Kanawha Eagle Order modified to Notice of Violation
The West Virginia Department of Environmental Protection (WVDEP) has modified an Imminent Harm Cessation Order, issued to Patriot Coal’s Kanawha Eagle Prep Plant following last week’s slurry spill, to a Notice of Violation (NOV).
The Imminent Harm Cessation Order was issued by the WVDEP Division of Mining and Reclamation shortly after the Feb. 11 spill, which was caused by a problem with a valve along the plant’s slurry pipeline. It resulted in approximately 108,000 gallons of slurry entering Fields Creek, a tributary of the Kanawha River. The Order halted all work at the Winifrede prep plant until the company eliminated the potential for further pollution.

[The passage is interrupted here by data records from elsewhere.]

cubic CoSbSe [#198] by HSE06 -> computed smallest direct band-gap energy E_g,dir 1.33 eV
KLiMgTe2 [I-4m2] by HSE06 -> computed smallest direct band-gap energy E_g,dir 3.15 eV
ZnS [P63/mmc] by HSE06 -> computed smallest direct band-gap energy E_g,dir 2.67 eV; vs observed: ZnS (zincblende, F-43m): band gap 3.54 eV (300 K, direct)
monoclinic Cu2HgIn2S5 [#8] by r2SCANh -> computed smallest direct band-gap energy E_g,dir 0.62 eV, theoretical density 5.40 g cm⁻³, decomposition energy ΔE_d (compound minus competing phases) 14 meV atom⁻¹
cubic La2O7Pb2 [#227] by HSE06 -> computed smallest direct band-gap energy E_g,dir 2.14 eV, bandgap calculated with spin–orbit coupling (SOC) 2.10 eV
Bi3AsTe6 [R3m] by HSE06+D3 -> computed smallest direct band-gap energy E_g,dir 0.45 eV, bandgap calculated with spin–orbit coupling (SOC) 0.00 eV, theoretical density 7.95 g cm⁻³, decomposition energy ΔE_d (compound minus competing phases) 19 meV atom⁻¹
trigonal BrSbSi3 [#156] by HSE06 -> computed smallest direct band-gap energy E_g,dir 1.90 eV
hexagonal GaIn3Te4 [#194] by r2SCAN+rVV10 -> computed smallest direct band-gap energy E_g,dir 0.70 eV
alpha-HgI2 [P42/nmc] by HSE06+D3 -> computed smallest direct band-gap energy E_g,dir 2.05 eV, bandgap calculated with spin–orbit coupling (SOC) 1.70 eV, theoretical density 6.52 g cm⁻³, decomposition energy ΔE_d (compound minus competing phases) -73 meV atom⁻¹; vs observed: band gap 2.1 eV (tetragonal (red), single crystal), density 6270 kg/m³
orthorhombic Ag2S4SiSr [#23] by HSE06 -> computed smallest direct band-gap energy E_g,dir 2.09 eV
tetragonal O8VYZr2 [#121] by HSE06 -> computed smallest direct band-gap energy E_g,dir 4.00 eV
Ba2MoO5 [Pnma] by HSE06 -> computed smallest direct band-gap energy E_g,dir 3.52 eV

Calculated properties

Formula  Space group  System  Theory  Remark  Result  experiment
orthorhombic N  C2221  under 2 GPa  HSE06+D3  -  onset of the high-absorption region (α ≥ 10/μm) 9.940 eV; 589 nm reflectivity 3.108 %; optical constant n at 589 nm 1.428; extinction coefficient κ (λ = 589 nm) 0.000; optical constant n at 193 nm 1.522; extinction coefficient κ (λ = 193 nm) 0.000  N2 (solid) at ambient pressure: refractive index 1.22 (at 488 nm, 60 K)
trigonal Mo4TaS6Se4  P3m1  -  rev-vdW-DF2  -  ΔHf -0.71 eV/atom  -
rhombohedral AgMg2O6I  R3  R3 atomic arrangement with 25% mixed pairs  SevenNet-0 (machine-learned potential)  -  E − E(R3 order, 100% unlike pairs) 41.67 meV/atom  -
monoclinic NiMo7  P2/m  -  DFT (PBEsol)  without LO-TO splitting  highest optical phonon frequency at Γ 268 cm^-1  -
orthorhombic WV2Si6  C222  +2% uniaxial strain parallel to [001]  rMS-RPBEl  -  theoretical electronic band gap 0.00 eV  -
Ag2Al  Cmcm  -  r2SCAN meta-GGA  -  unit cell dimension a 8.834 Å; b 4.865 Å; c 4.586 Å; crystallographic density Dx 8.180 g/cm3; mean nearest-neighbour (NN) spacing 2.769 Å  Ag2Al (Mg type (hP2), P63/mmc): density 8.12 g/cm³
Ni5Al6  Immm  -  DFT (PBEsol)  -  near-Fermi-level density of states (DOS, window half-width ≈ 0.4 eV) 0.402 states/eV per atom  -
trigonal ordered In0.125Ga0.875Te0.375Se0.625  P3m1  +1.5% biaxial strain parallel to (0001)  HSE06+D3  -  lattice strain Δd/d0 of the (0001) planes -0.847 %  -
tetragonal ZnSr2Ba2  I4/mmm  -  AM05  -  ΔHf 0.08 eV/atom  -
Mg4Nb2O9  P-3c1  -  HSEsol  -  theoretical minimum direct band gap 5.314 eV  -
Mo4Ru3Co  I4/mmm  -  SevenNet-0 (machine-learned potential)  -  elastic stiffness c44 37.17 GPa; Voigt-Reuss-Hill Poisson ratio ν_VRH 0.450; polycrystalline longitudinal sound velocity 5.191 km s⁻¹; aggregate shear-wave velocity VS 1.561 km s⁻¹; Debye temperature from elastic constants 217.2 K  -
tetragonal PdZrSc2  P4/mmm  -  MS2  -  near-Fermi-level density of states (DOS, window half-width ≈ 0.2 eV) 1.077 states/eV per atom; ⟨vF⟩ 3.045 10⁵ m/s  -
triclinic Mo2CuZnO8  P-1  under 8 GPa  DFT (PBEsol)  -  maximum atom-resolved spin moment 0.394 μB  -
rhombohedral WO3  R-3c  -  PET-MAD-S 1.6 (machine-learned potential)  -  elastic stiffness c44 40.51 GPa; Voigt-Reuss-Hill Poisson ratio ν_VRH 0.088; polycrystalline longitudinal sound velocity 4.188 km s⁻¹; aggregate shear-wave velocity VS 2.815 km s⁻¹; Debye temperature from elastic constants 386.7 K  WO3 (phase not stated): Debye temperature 380 K (1 to 55 K, calorimetric, heat capacity)
hexagonal Ga2Al2BaO7  P63/m  under 4.5 GPa  rev-vdW-DF2  -  electron effective mass 0.37 mₑ  -
rhombohedral VLiSe2  R3m  +1.5% biaxial strain parallel to (0001)  DFT-LDA  -  theoretical minimum direct band gap 0.756 eV  -
NaHoO2  R-3m  -  BEEF-vdW  -  theoretical electronic band gap 0.83 eV  -
cubic MgO  Pm-3m  under 4 GPa  DD-RSH-CAM  -  theoretical minimum direct band gap 7.228 eV  MgO (rock salt, Fm-3m) at ambient pressure: band gap 7.7 eV
W4Se5Te3  Cm  +2.4% uniaxial strain along [010]  DFT-LDA  -  harmonic mean of the directional hole effective masses 0.934 mₑ  -
hexagonal Pd2Ni7  P-62m  -  MACE-MPA-0 (machine-learned potential)  -  cell volume per atom 12.1 Å^3/atom  -
monoclinic Hg2Pb3S2Te3  Cm  -  TM  doubtful: it includes the strain energy of another functional's geometry  ΔHf -0.27 eV/atom  -
hexagonal TiHfSb  P-62m  -  TPSS  -  near-Fermi-level density of states (DOS, window half-width ≈ 0.2 eV) 1.190 states/eV per atom  -
LiNbOsSn  F-43m  -  PET-OMAD-S (machine-learned potential)  -  ΔHf -0.28 eV/atom  -
monoclinic Al8AuPd7  Cm  -  SG4  -  near-Fermi-level density of states (DOS, window half-width ≈ 0.4 eV) 0.376 states/eV per atom  -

Computed values

r2SCAN run on orthorhombic ZrHfN (Cmmm), substitutional B impurity at the N site (next to 4 Hf and 2 Zr), 1 in 8 finished: unit-cell edge length a = 7.549 angstrom, cell length b = 7.703 angstrom, c lattice constant = 3.310 angstrom, average bond length at the dopant site (6 nearest neighbors) = 2.335 angstrom, relative change in mean atomic volume = 1.823 %
r2SCAN run on monoclinic Cu2H (C2/m), neutral H vacancy, 36-atom cell finished: average outward displacement of the defect's nearest neighbors = -0.042 angstrom, maximum host-atom displacement = 0.049 angstrom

platinum ditelluride, two-dimensional structure by r²SCAN -> ionization energy 4.92 eV
ordered PbTe$_{0.75}$Se$_{0.25}$, two-dimensional structure by HSEsol (remark: doubtful) -> ionization energy 5.05 eV
HfS2, sheet, on the lattice of HfSe2 by HSE06 -> ionization energy 7.23 eV
InS, sheet, +1% biaxial strain in its plane by LDA -> ionization energy 5.92 eV
GeSb$_{2}$Se$_{4}$, two-dimensional structure, strained -1% along both in-plane axes by rev-vdW-DF2 (remark: doubtful) -> ionization energy 5.74 eV
ordered Mo$_{0.5}$W$_{0.5}$Te$_{1.5}$S$_{0.5}$, two-dimensional structure by rev-vdW-DF2 -> ionization energy 4.90 eV
HfSSe, sheet, +0.8% biaxial strain in its plane by PBEsol -> ionization energy 5.78 eV
GeSb$_{2}$SeTe$_{3}$, two-dimensional structure by PBE (remark: doubtful) -> ionization energy 5.79 eV
MoSeTe, two-dimensional structure by PBE (remark: doubtful) -> ionization energy 4.77 eV
BiSbSeTe$_{2}$, two-dimensional structure, strained +1.5% along both in-plane axes by PBE0@PBE (remark: doubtful) -> ionization energy 5.90 eV
Al$_{2}$GaIn$_{3}$Se$_{6}$, two-dimensional structure, uniaxially strained by +2.25% along a shortest lattice vector by HSE06@PBE (remark: doubtful) -> ionization energy 6.56 eV
InSbSe$_{2}$Te, two-dimensional structure by PBEsol (remark: doubtful) -> ionization energy 5.08 eV
ordered In$_{0.75}$Ga$_{0.25}$Se$_{0.75}$S$_{0.25}$, two-dimensional structure, strained -2.4% along both in-plane axes by PBEsol (remark: doubtful) -> ionization energy 6.02 eV
tungsten disulphide, two-dimensional structure, strained +2% along both in-plane axes by PBE -> ionization energy 5.58 eV
tin(IV) selenide, two-dimensional structure by HSE06 -> ionization energy 6.50 eV
Ge2S3Se, sheet, on the lattice of Sn2S3Se by PBEsol (remark: doubtful) -> ionization energy 6.44 eV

Simulation summary

Q: What does vdW-DF3-opt1 give for the (10-11) surface of MgNi6Ge6 (space group P6/mmm) (11.4 Å film)?
A: The near-Fermi-level density of states (DOS, window half-width ≈ 0.2 eV) is 0.494 states/eV per atom.

Q: What does PBEsol give for the (100) face of orthorhombic cobalt germanide (Co2Ge) (space group Pnma) (9.9 Å thick film)?
A: The near-Fermi-level density of states (DOS, window half-width ≈ 0.2 eV) is 1.228 states/eV per atom, the near-EF spin polarization is -50.07 % and the largest local spin magnetic moment μ_spin is 1.382 μ_B.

Compound & Space group & Theory & Remark & Formation energy [eV per atom] \\
\hline
cubic HfMnRuRh & F$\bar{4}$3m & RPA@PBEsol & doubtful: it includes the strain energy of another functional's geometry & -0.6 \\
monoclinic AuCdGaTe$_3$ & Cm & DFT (LDA) & doubtful: it includes the strain energy of another functional's geometry & -0.2 \\
tetragonal Ti$_5$AgAl$_4$ & P4/mmm & DFT (r2SCAN) & - & -0.4 \\
Hf2TaAlC4 & Pmmm & hybrid DFT (HSE06) & doubtful: it includes the strain energy of another functional's geometry & -0.6 \\
monoclinic ordered BeSiP$_{1.5}$As$_{0.5}$ & C2 & DFT-PBEsol & - & -0.3 \\
Cu3TaS4 & P-43m & DFT-PBEsol & - & -0.5 \\
NaFePb2O6 & R3 & DFT (r2SCAN) & - & -1.3 \\
tetragonal Fr$_5$CuO$_2$Se & P4/mmm & r2SCAN+D3(BJ)-ATM & - & -1.1 \\
orthorhombic ordered Mg$_{0.25}$Cd$_{0.5}$Hg$_{0.25}$Se & Pmm2 & DFT (r2SCAN) & - & -0.8 \\
trigonal CsLaS$_2$O$_8$ & P$\bar{3}$m1 & hybrid DFT (HSE06) & - & -2.3 \\
cubic Cu$_3$VS$_4$ & P$\bar{4}$3m & TM & - & -0.4 \\
monoclinic ordered K$_{1.5}$Rb$_{0.5}$SnAs$_2$ & Cm & MACE-MPA-0 (machine-learned potential) & - & -0.4 \\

Computed values

| compound | space group | system | method | remark | result |
|---|---|---|---|---|---|
| In2Ga3BP6 | Pmm2 | - | r2SCAN | - | density 4.316 g cm⁻³; average nearest-neighbor distance ⟨dNN⟩ 2.340 Å; lattice parameter a 3.819 Å; b-axis length 3.820 Å; lattice constant c 16.76 Å; avg. NN distance at the P site (4 neighbors) 2.371 Å |
| WMo2Se2Te4 | P-6m2 | (0001)-plane biaxial strain: -3% | rVV10 | - | strain energy per atom 23.49 meV atom⁻¹; average of the two in-plane principal stresses (tension taken as positive) -5.191 GPa |
| Ga4Al3P4As3 | R3m | - | HISS | - | computed VBM–CBM gap 2.22 eV |
| In4Al2PSb5 | P3m1 | +1.5% biaxial strain in the (0001) plane | r2SCAN | without LO-TO splitting | highest Γ-point phonon frequency 332 cm^-1 |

In modifying the Imminent Harm Order, the WVDEP is allowing Kanawha Eagle to begin testing new control measures the company has put in place as a result of the spill. Among those measures are two external flow meters on the slurry line that are tied into the operator’s control room. The meters record slurry flow rates from the prep plant to the refuse area and are designed to alert company officials of problems. The equipment has alarm capabilities and an automatic shut-off built in if a malfunction occurs in the system. The company also installed remote cameras on the slurry line that will provide a live video feed to the control room.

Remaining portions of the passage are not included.